On the grounds of Elvis Birthplace Museum is his original home, the little white house with the porch swing, on its original site, restored to its original state, just as it would have been on the day he was born. Here also, is the Assembly of God Pentecostal Church the Presley family worshipped in and an amazing bronze statue of Elvis at 13 years old with his guitar.
I strolled downtown, a charming mix of old and new with great old brick buildings. I stopped in Tupelo Hardware, which opened its doors in 1926 and from where Elvis got his first guitar – visited Reeds – delivering Confidence, Pride and Joy since 1905 and the former place of employment of Gladys Presley. A photo of her in a group of workers wraps the upper wall.

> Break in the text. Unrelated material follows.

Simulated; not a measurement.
{"material": "amorphous Al₀.₇B₀.₃O₁.₂₉N₀.₁₄ on GaN", "family": "amorphous insulators on GaN and silicon carbide", "design": {"channel": "GaN", "host": "Al", "guest": "B", "share": 0.3, "nitrogen": 0.1}, "what": "one cell of amorphous Al₀.₇B₀.₃O₁.₂₉N₀.₁₄", "formula": "Al37B16N7O69", "method": "Quenched from the melt with the learned potential PET-MAD, which also gave the vibrations, and relaxed with its cell in r²SCAN (our DFT code). The gap with vibrations is from one snapshot, so its difference from the gap at rest is noisy. A gap is at Γ. It passes over one filled level for every 20 anions, and up to as many empty ones that are spread over fewer than ten atoms. The optical permittivity is from r²SCAN in VASP.", "check_against_measurements": {"summary": "Barriers for holes were compared with 18 photoemission values from three groups, mostly of simple oxides on GaN. A change of insulator within one group's values was 0.63 eV off, against 1.03 eV for predicting no change, but among the metal oxides alone it was hardly better than predicting no change. Barriers for electrons failed the same check (1.6 eV off, no better than no change), and oxynitrides, the interface's own dipole and the other properties are unchecked.", "properties": {"barrier for holes": {"bar": "missed, with an error in a change of 0.63 eV, where 0.5 was allowed and predicting no change gives 1.03", "least_change_taken_as_resolved": "0.65 eV"}}, "failed": {"barrier for electrons": "an error in a change of 1.63 eV, against a bar of 0.50 and 1.60 for predicting no change"}}, "known_limit": "Against 12 measured cases on GaN and SiC, ten of this method's conduction edges were within about 0.8 eV, as often high as low. MgO's was about 3 eV too low, and that of an oxide of Al and Ti 1.5 eV too high. So a change in the barrier for electrons between insulators was no better than predicting none.", "caveats": ["By our own rule, a cell is partly crystallised if its cations' strongest Bragg peak is over half a perfect crystal's. Glassy ones have 0.15 to 0.4 of it, and some lie between.", "The hybrid's gaps of these glasses can miss those of real films by about 2 eV either way. Silica's is 9.9 eV against a measured 8.9 (Afanas'ev and Stesmans, 2000), and MgO's barriers on GaN are 2.3 eV for holes and 0.1 for electrons, against a measured 1.2 and 2.8 (Supardan and colleagues, 2019)."], "quench_ps": 13.8, "partly_crystallised": false, "density_g_cm3": 2.47, "optical_permittivity_zz": 2.503, "gap_ev": {"r2scan": 4.212, "hse06": 5.288, "dielectric_dependent_pbe0": 7.52, "dielectric_dependent_pbe0_with_vibrations": 7.281}, "cations": {"Al": {"anions_around": 4.351, "median_bond_angstrom": 1.81}, "B": {"anions_around": 3.0, "median_bond_angstrom": 1.382}}, "largest_force_left_ev_angstrom": 0.064, "structure_from_learned_potential": {"lattice_angstrom": [[11.735, 0.0, 0.0], [0.0, 11.735, 0.0], [0.0, 0.0, 11.735]], "sites_fractional": [["O", 0.3291, 0.1644, 0.3354], ["O", 0.1177, 0.5942, 0.5228], ["N", 0.5265, 0.0931, 0.2466], ["Al", 0.5683, 0.2481, 0.202], ["O", 0.273, 0.5215, 0.8894], ["Al", 0.3753, 0.0578, 0.2477], ["O", 0.9843, 0.3109, 0.5497], ["N", 0.9167, 0.6429, 0.3411], ["B", 0.6344, 0.7339, 0.8713], ["O", 0.3364, 0.8846, 0.5639], ["O", 0.9558, 0.7463, 0.5714], ["N", 0.1676, 0.8179, 0.422], ["O", 0.8629, 0.3776, 0.7328], ["O", 0.4153, 0.007, 0.7758], ["B", 0.6342, 0.7875, 0.3761], ["O", 0.9283, 0.0605, 0.4753], ["O", 0.6436, 0.1587, 0.0947], ["Al", 0.2003, 0.4666, 0.2372], ["O", 0.7679, 0.7908, 0.1682], ["B", 0.6956, 0.8748, 0.1968], ["Al", 0.7795, 0.4904, 0.0639], ["Al", 0.2331, 0.6628, 0.8177], ["O", 0.8998, 0.4923, 0.5209], ["B", 0.4722, 0.732, 0.8412], ["Al", 0.8827, 0.7445, 0.0924], ["Al", 0.3297, 0.3314, 0.6369], ["B", 0.3496, 0.0848, 0.0222], ["B", 0.969, 0.8349, 0.6418], ["Al", 0.6996, 0.1421, 0.7584], ["O", 0.7815, 0.4682, 0.9218], ["O", 0.2543, 0.3094, 0.0165], ["Al", 0.8858, 0.7495, 0.8357], ["Al", 0.1891, 0.165, 0.7395], ["Al", 0.0105, 0.3723, 0.0564], ["O", 0.5233, 0.7723, 0.4186], ["Al", 0.8329, 0.3103, 0.2481], ["O", 0.3049, 0.3015, 0.4912], ["B", 0.1473, 0.6144, 0.6347], ["B", 0.3639, 0.2911, 0.9784], ["Al", 0.1938, 0.8442, 0.5755], ["O", 0.3421, 0.6753, 0.4158], ["N", 0.4255, 0.3806, 0.9249], ["O", 0.0534, 0.1492, 0.6828], ["Al", 0.1641, 0.4324, 0.8289], ["O", 0.6775, 0.3445, 0.5635], ["Al", 0.5158, 0.3468, 0.8023], ["B", 0.7972, 0.6403, 0.3399], ["N", 0.8455, 0.3231, 0.4022], ["B", 0.3325, 0.0179, 0.8574], ["Al", 0.8463, 0.1574, 0.4085], ["Al", 0.3625, 0.8313, 0.4281], ["O", 0.3748, 0.5337, 0.0639], ["O", 0.6843, 0.3216, 0.2577], ["O", 0.065, 0.9143, 0.6214], ["O", 0.8847, 0.0646, 0.0412], ["Al", 0.9316, 0.2501, 0.6726], ["Al", 0.2036, 0.2344, 0.1358], ["O", 0.0794, 0.4745, 0.1416], ["Al", 0.3604, 0.3186, 0.3413], ["Al", 0.0805, 0.8015, 0.0133], ["O", 0.2874, 0.1337, 0.6336], ["O", 0.1468, 0.542, 0.7252], ["O", 0.5768, 0.4652, 0.7197], ["O", 0.5368, 0.568, 0.2801], ["O", 0.8266, 0.1533, 0.6955], ["Al", 0.7125, 0.3803, 0.6982], ["O", 0.5485, 0.6546, 0.8883], ["O", 0.694, 0.1509, 0.4224], ["O", 0.1508, 0.7264, 0.9147], ["O", 0.4494, 0.3302, 0.1786], ["Al", 0.563, 0.9746, 0.8069], ["Al", 0.0065, 0.6067, 0.2131], ["B", 0.9115, 0.3814, 0.4905], ["O", 0.164, 0.0596, 0.4609], ["O", 0.3703, 0.9846, 0.9658], ["O", 0.9073, 0.8549, 0.7349], ["O", 0.323, 0.9341, 0.3124], ["Al", 0.547, 0.1341, 0.4037], ["O", 0.4447, 0.2539, 0.7048], ["O", 0.7159, 0.7081, 0.3986], ["Al", 0.7415, 0.0527, 0.0186], ["O", 0.678, 0.0436, 0.8805], ["Al", 0.1919, 0.6693, 0.4063], ["O", 0.1927, 0.7181, 0.6669], ["O", 0.4066, 0.1793, 0.9838], ["B", 0.6422, 0.5445, 0.2297], ["O", 0.5577, 0.8255, 0.8256], ["O", 0.0296, 0.7434, 0.1454], ["O", 0.8697, 0.3714, 0.1165], ["B", 0.4987, 0.4968, 0.6317], ["O", 0.8807, 0.5955, 0.1019], ["Al", 0.9009, 0.4804, 0.8379], ["O", 0.5312, 0.5516, 0.5363], ["O", 0.0995, 0.0229, 0.2183], ["Al", 0.1664, 0.9528, 0.351], ["O", 0.519, 0.2851, 0.3846], ["O", 0.3673, 0.7305, 0.8121], ["Al", 0.2942, 0.1435, 0.4817], ["O", 0.7438, 0.5504, 0.2813], ["O", 0.2147, 0.3157, 0.7481], ["N", 0.2734, 0.0868, 0.1211], ["O", 0.3873, 0.4678, 0.6527], ["O", 0.8811, 0.1628, 0.2556], ["O", 0.6475, 0.8778, 0.3053], ["O", 0.934, 0.8083, 0.9671], ["O", 0.4474, 0.0899, 0.5042], ["O", 0.9321, 0.6163, 0.7999], ["Al", 0.958, 0.6233, 0.4906], ["Al", 0.6792, 0.313, 0.422], ["O", 0.6353, 0.5059, 0.1209], ["Al", 0.0436, 0.0541, 0.5609], ["Al", 0.9704, 0.11, 0.1492], ["O", 0.1513, 0.9293, 0.0448], ["Al", 0.4442, 0.1069, 0.6552], ["O", 0.2128, 0.3189, 0.256], ["N", 0.6635, 0.9627, 0.1206], ["O", 0.233, 0.0731, 0.847], ["B", 0.6081, 0.0611, 0.1593], ["O", 0.5909, 0.063, 0.6878], ["O", 0.1419, 0.5908, 0.2941], ["B", 0.3619, 0.4835, 0.9607], ["O", 0.3438, 0.4732, 0.2967], ["B", 0.1748, 0.0037, 0.1229], ["Al", 0.4823, 0.6216, 0.4182], ["O", 0.7421, 0.7405, 0.8837], ["O", 0.6517, 0.279, 0.8001], ["Al", 0.4477, 0.4803, 0.1814], ["O", 0.0322, 0.4099, 0.9066], ["O", 0.056, 0.2292, 0.0997]]}, "structure_after_r2scan": {"lattice_angstrom": [[11.56, 0.218, -0.049], [0.218, 11.78, 0.034], [-0.049, 0.034, 11.72]], "sites_fractional": [["O", 0.3226, 0.1662, 0.3363], ["O", 0.1186, 0.593, 0.5115], ["N", 0.531, 0.0883, 0.2557], ["Al", 0.5721, 0.2442, 0.2119], ["O", 0.2574, 0.521, 0.898], ["Al", 0.378, 0.0544, 0.2567], ["O", 0.983, 0.3118, 0.5575], ["N", 0.9262, 0.6316, 0.3287], ["B", 0.6386, 0.7397, 0.891], ["O", 0.3304, 0.8796, 0.5598], ["O", 0.9511, 0.7436, 0.5658], ["N", 0.1408, 0.8223, 0.418], ["O", 0.8557, 0.3811, 0.7363], ["O", 0.4171, 0.0026, 0.7757], ["B", 0.6282, 0.7662, 0.369], ["O", 0.9269, 0.0612, 0.4806], ["O", 0.6496, 0.1558, 0.1067], ["Al", 0.2266, 0.484, 0.2048], ["O", 0.7789, 0.7874, 0.1655], ["B", 0.6929, 0.8622, 0.1904], ["Al", 0.7798, 0.4999, 0.0667], ["Al", 0.2361, 0.6611, 0.8073], ["O", 0.8982, 0.4959, 0.5224], ["B", 0.4794, 0.7245, 0.8454], ["Al", 0.8884, 0.7478, 0.0749], ["Al", 0.32, 0.3288, 0.6411], ["B", 0.3588, 0.085, 0.0258], ["B", 0.9592, 0.8325, 0.6352], ["Al", 0.6975, 0.1427, 0.7667], ["O", 0.7707, 0.4741, 0.9246], ["O", 0.2549, 0.3051, 0.0197], ["Al", 0.8838, 0.7559, 0.8325], ["Al", 0.1865, 0.1656, 0.7459], ["Al", 0.0124, 0.376, 0.0569], ["O", 0.526, 0.756, 0.4273], ["Al", 0.8332, 0.3184, 0.2515], ["O", 0.3008, 0.302, 0.4942], ["B", 0.1489, 0.6114, 0.6238], ["B", 0.3679, 0.2893, 0.986], ["Al", 0.1877, 0.8393, 0.567], ["O", 0.3331, 0.6837, 0.4096], ["N", 0.4217, 0.3847, 0.9351], ["O", 0.0508, 0.1455, 0.689], ["Al", 0.1528, 0.4361, 0.8259], ["O", 0.6729, 0.3422, 0.5671], ["Al", 0.5072, 0.3513, 0.8072], ["B", 0.8057, 0.6397, 0.3203], ["N", 0.8448, 0.3279, 0.4061], ["B", 0.3377, 0.0167, 0.8615], ["Al", 0.8512, 0.1628, 0.4098], ["Al", 0.3817, 0.826, 0.4324], ["O", 0.3413, 0.5138, 0.0878], ["O", 0.6813, 0.3304, 0.2617], ["O", 0.0584, 0.9086, 0.625], ["O", 0.89, 0.0693, 0.0446], ["Al", 0.9285, 0.252, 0.6788], ["Al", 0.211, 0.2384, 0.1459], ["O", 0.089, 0.4788, 0.1281], ["Al", 0.3598, 0.322, 0.3488], ["Al", 0.0897, 0.8093, 0.0053], ["O", 0.2854, 0.1387, 0.6374], ["O", 0.1444, 0.5427, 0.7184], ["O", 0.5667, 0.4665, 0.7203], ["O", 0.5396, 0.582, 0.2715], ["O", 0.8244, 0.1578, 0.7032], ["Al", 0.7044, 0.3786, 0.702], ["O", 0.555, 0.6628, 0.9169], ["O", 0.6983, 0.1544, 0.4236], ["O", 0.1639, 0.7425, 0.9014], ["O", 0.4527, 0.3254, 0.1735], ["Al", 0.5679, 0.971, 0.809], ["Al", 0.0173, 0.607, 0.1977], ["B", 0.9104, 0.3846, 0.495], ["O", 0.1628, 0.0602, 0.4668], ["O", 0.383, 0.9849, 0.9687], ["O", 0.8878, 0.8542, 0.723], ["O", 0.3264, 0.9319, 0.3212], ["Al", 0.5511, 0.132, 0.4112], ["O", 0.4402, 0.2544, 0.7124], ["O", 0.7245, 0.6972, 0.3895], ["Al", 0.7453, 0.0522, 0.0248], ["O", 0.6786, 0.0418, 0.8866], ["Al", 0.182, 0.679, 0.3923], ["O", 0.1971, 0.7119, 0.656], ["O", 0.4152, 0.1781, 0.9871], ["B", 0.6387, 0.5559, 0.2147], ["O", 0.5627, 0.8202, 0.8245], ["O", 0.0363, 0.7441, 0.1315], ["O", 0.8712, 0.3793, 0.1208], ["B", 0.4845, 0.4915, 0.63], ["O", 0.8909, 0.5992, 0.082], ["Al", 0.8901, 0.4848, 0.8403], ["O", 0.5115, 0.5335, 0.5274], ["O", 0.1048, 0.0274, 0.219], ["Al", 0.1659, 0.9547, 0.3548], ["O", 0.5173, 0.2811, 0.3851], ["O", 0.38, 0.7081, 0.8016], ["Al", 0.2903, 0.145, 0.4842], ["O", 0.7504, 0.563, 0.2434], ["O", 0.2063, 0.3157, 0.7518], ["N", 0.2812, 0.0869, 0.1237], ["O", 0.3737, 0.4648, 0.6599], ["O", 0.885, 0.1706, 0.2585], ["O", 0.6244, 0.8479, 0.2856], ["O", 0.9425, 0.8204, 0.9553], ["O", 0.4479, 0.0908, 0.5089], ["O", 0.9247, 0.6188, 0.8022], ["Al", 0.9564, 0.6219, 0.4829], ["Al", 0.6774, 0.3151, 0.4252], ["O", 0.6187, 0.5041, 0.1122], ["Al", 0.0422, 0.0509, 0.5682], ["Al", 0.9752, 0.1161, 0.1525], ["O", 0.1611, 0.9312, 0.0476], ["Al", 0.4438, 0.1088, 0.6603], ["O", 0.2306, 0.3402, 0.2509], ["N", 0.6668, 0.9592, 0.1217], ["O", 0.2361, 0.0746, 0.8537], ["B", 0.6122, 0.0567, 0.1668], ["O", 0.5933, 0.0628, 0.6923], ["O", 0.1607, 0.6003, 0.2722], ["B", 0.3411, 0.4751, 0.9722], ["O", 0.3734, 0.4773, 0.3142], ["B", 0.1828, 0.0062, 0.1247], ["Al", 0.4532, 0.5898, 0.402], ["O", 0.7478, 0.7487, 0.9082], ["O", 0.6461, 0.2804, 0.8063], ["Al", 0.4654, 0.4721, 0.1771], ["O", 0.0245, 0.4098, 0.9054], ["O", 0.0608, 0.2345, 0.1086]]}, "run_times": ["r²SCAN and HSE06 on the channel's crystal in our DFT code (4 atoms): 11 s on 16 vCPUs (Intel Xeon).", "melt, quench and vibrations of the glass with PET-MAD, 6 runs (129 atoms): 2,394 to 2,671 s each on 4 vCPUs (AMD EPYC).", "r²SCAN relaxation of the glass in our DFT code, 6 runs (129 atoms): 239 to 489 s each on 16 vCPUs (Intel Xeon).", "levels of the glass in our DFT code, once with HSE06 and twice with dielectric-dependent PBE0, 6 runs (129 atoms): 213 to 372 s each on 16 vCPUs (Intel Xeon).", "melt and quench of the insulator on the channel with PET-MAD, 10 runs (315 atoms): 773 to 2,703 s each on 16 vCPUs (AMD EPYC, Intel Xeon).", "r²SCAN relaxation of the stack in our DFT code, 10 runs (405 atoms): 386 to 675 s each on 16 vCPUs (AMD EPYC, Intel Xeon)."]}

Back in the rig with a milkshake to go from Johnnies on East Main – where Elvis ate as often as he could during his impoverished youth – I turn up the volume on Elvis Radio and sing along to “Be My Little Good Luck Charm”.

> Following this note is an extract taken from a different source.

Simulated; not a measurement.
{"formula": "V2O3", "space_group": "R-3c", "property": "sound speeds, the Debye temperature, and rough estimates of the thermal conductivity", "method": {"name": "Christoffel's equation for sound, starting from the crystal as relaxed in r²SCAN", "program": "dft", "run_in": "r²SCAN", "by_quantity": ["Debye temperature, longitudinal speed of sound, transverse speed of sound: r²SCAN, from the elastic constants"], "in_general": "The elastic constants, from strained cells in the ground state's own method, give the speeds and the Debye temperature. Cahill's model gives the conductivity of a glass, and Slack's formula a rough one for the crystal, with no scattering calculated and the anharmonicity guessed from Poisson's ratio. In our test on 51 measured crystals, with r²SCAN's elastic constants, Slack's was typically off by a factor of 2.6, either way. The ground state's own program gives the stresses. Our own scripts fit the elastic constants to them, and apply the published formulas.", "caveats": ["The ground state's runs didn't search the filling of the open d or f shell, so a state of lower energy, perhaps with a gap, may have been missed."]}, "values": {"longitudinal_sound_speed_of_a_polycrystal_in_km/s": 7.97, "shear_sound_speed_of_a_polycrystal_in_km/s": 4.25, "Debye_mean_of_the_sound_speeds_in_km/s": 4.74, "highest_sound_speed_in_any_direction_in_km/s": 8.43, "lowest_sound_speed_in_any_direction_in_km/s": 3.88, "acoustic_impedance_of_a_polycrystal_in_MRayl": 40.1, "Debye_temperature_from_the_elastic_constants_in_K": 657, "least_lattice_thermal_conductivity_at_300_K_by_Cahill's_model_in_W/(m_K)": 1.47, "lattice_thermal_conductivity_at_300_K_by_Slack's_formula_in_W/(m_K)": null}, "structure": {"cell": {"a": 4.958, "c": 13.96}, "sites": [["V", "12c", 0, 0, 0.1539], ["O", "18e", 0.3124, 0, 0.25]], "relaxed_in": "r²SCAN", "starting_structure": "a measured one from the Crystallography Open Database"}, "notes_on_the_results": {"notes": ["Sound, from the elastic constants by the DFT code's r²SCAN: in a polycrystal 7.97 km/s lengthwise and 4.25 in shear, from a bulk modulus of 198 GPa, a shear modulus of 90.9 GPa and a density of 5.02 g/cm³. Its acoustic impedance is 40.1 MRayl.", "The three waves' speeds in km/s are 7.74, 4.75 and 3.88 along a; 8.40, 4.38 and 4.38 along c. Over all directions they range from 3.88 to 8.43.", "Debye temperature: 657 K, from a mean speed of 4.74 km/s, which is over the single crystal's directions and weights the slowest waves most.", "Cahill's model gives 1.47 W/(m K) at 300 K for the conductivity that its lattice would have as a glass, which is roughly the least that it could have.", "In r²SCAN it is a metal, whose electrons carry and scatter heat, so Slack's estimate is left out."]}, "run_times": {"this_calculation": ["r²SCAN relaxation in a fixed cell for the elastic constants, 9 runs (20 atoms, 770 k-points, spin-polarised): from 4.4 min (4 steps) to 28 min (7 steps) on 16 vCPUs (AMD EPYC), summing to 1.7 h."]}}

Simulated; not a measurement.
{"formula": "La2IrGa7", "space_group": "P-4m2", "property": "Mössbauer parameters", "of": {"nucleus": "193Ir"}, "method": {"name": "r²SCAN", "program": "our DFT code", "known_error": "In our tests its isomer shifts missed 7 measured ones by 0.12 mm/s on average, of a range of 2.5, but none was in an alloy."}, "notes": ["The parameters are for atoms at rest. They are calculated with harder PAW data than usual. Velocities are for the γ ray of 73 keV. The splitting has the sign of eQVzz, for the ground level's tabulated quadrupole moment Q of +751 mb (Stone, IAEA, INDC(NDS)-0833, 2021).", "The isomer shift is against Ir metal, from the density at the nucleus by a straight line that is fitted to the measured shifts of 7 sites. So few sites make the known error itself unsure, and five of them are complex ions, which we calculated in salts of our own choice. We have compared this nucleus's splitting with measurement in only one oxide, where they agreed.", "Spin–orbit coupling is left out, which can move the gradients at and beside Ir. In our tests it moved some heavy elements' by next to nothing, and Bi's in Bi₂Se₃ by over half.", "In our repeats, our DFT code's and VASP's largest splittings of this nucleus differed by over a quarter in 8 of 34 crystals."], "structure": {"cell": {"a": 4.307, "c": 10.635}, "sites": [["La", "2g", 0, 0.5, 0.2448], ["Ir", "1a", 0, 0, 0], ["Ga", "1b", 0.5, 0.5, 0], ["Ga", "1c", 0.5, 0.5, 0.5], ["Ga", "1d", 0, 0, 0.5], ["Ga", "2g", 0, 0.5, 0.6367], ["Ga", "2g", 0, 0.5, 0.8746]], "relaxed_in": "r²SCAN", "starting_structure": "a calculated one from the Alexandria database"}, "values": {"sites": {"Ir": {"isomer_shift_mm_per_s": -0.19}}}, "ground_state": {"method": "r²SCAN", "program": "our DFT code", "energy_above_hull_meV_per_atom": 85, "magnetic_order": "none"}, "notes_on_the_results": {"notes": ["By Löwdin's projections, Ir's d orbitals hold 8.13 electrons, and dxy + dx²−y² − (dxz + dyz)/2 − dz² is +0.07, with z along the axis of Vzz. These counts move charge from anions to cations, so they compare only between sites with like neighbours, and to about 0.03 electron. A positive imbalance makes Vzz more positive, but uneven p orbitals, which aren't counted, often outweigh it."]}, "run_times": {"this_property": ["Our DFT code, r²SCAN single point with electric field gradients, 2 runs (10 atoms, 800 eV cutoff): 76 s (1,960 k-points) and 2.1 min (968 k-points) on 16 vCPUs.", "Our DFT code, r²SCAN single point (10 atoms, 432 k-points): 62 s on 4 vCPUs (Intel Xeon).", "Together these used 57 vCPU-minutes."]}}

Back on Hwy 78, with Tupelo in my rear view mirror I enter the Natchez Trace Parkway and this is where I slip a tidbit about my heroes Lewis & Clark into the Elvis story. In late 1809, Meriwether Lewis left St. Louis to begin an arduous journey to the Federal City – Washington, DC – to clear his name. This journey would lead to his death on the Natchez Trace six weeks later. Just three years after the Lewis & Clark Expedition, the 35 year old Lewis was no longer the hero he had once been. He was deeply in debt and accused of malfeasance by the War Department. After traveling by boat down the Mississippi, Lewis spent a lengthy stint at Fort Pickering – the site of present-day Memphis where he had weighed the risks of going to Washington by sea via New Orleans, or taking the rugged and dangerous Natchez Trace overland through the wilderness. Lewis’s decision to take the Trace may have been ill-fated, but it was not naive; one of the most experienced wilderness travelers in the world, he was also familiar with the Trace and the resident Chickasaw Indians from his days as a young officer. The route from Memphis to the main Chickasaw village, a place called Big Town, was called Pigeon Roost Road. And while the forests and their millions of passenger pigeons are long gone, you can still take a jaunt down Pigeon Roost’s successor road, today’s US 78, and meet up with the Natchez Trace Parkway at the crossroads where Big Town once stood. Today the bustling junction is known as Tupelo, Mississippi, and it just happens to be the birthplace of Elvis Presley, the king of rock and roll.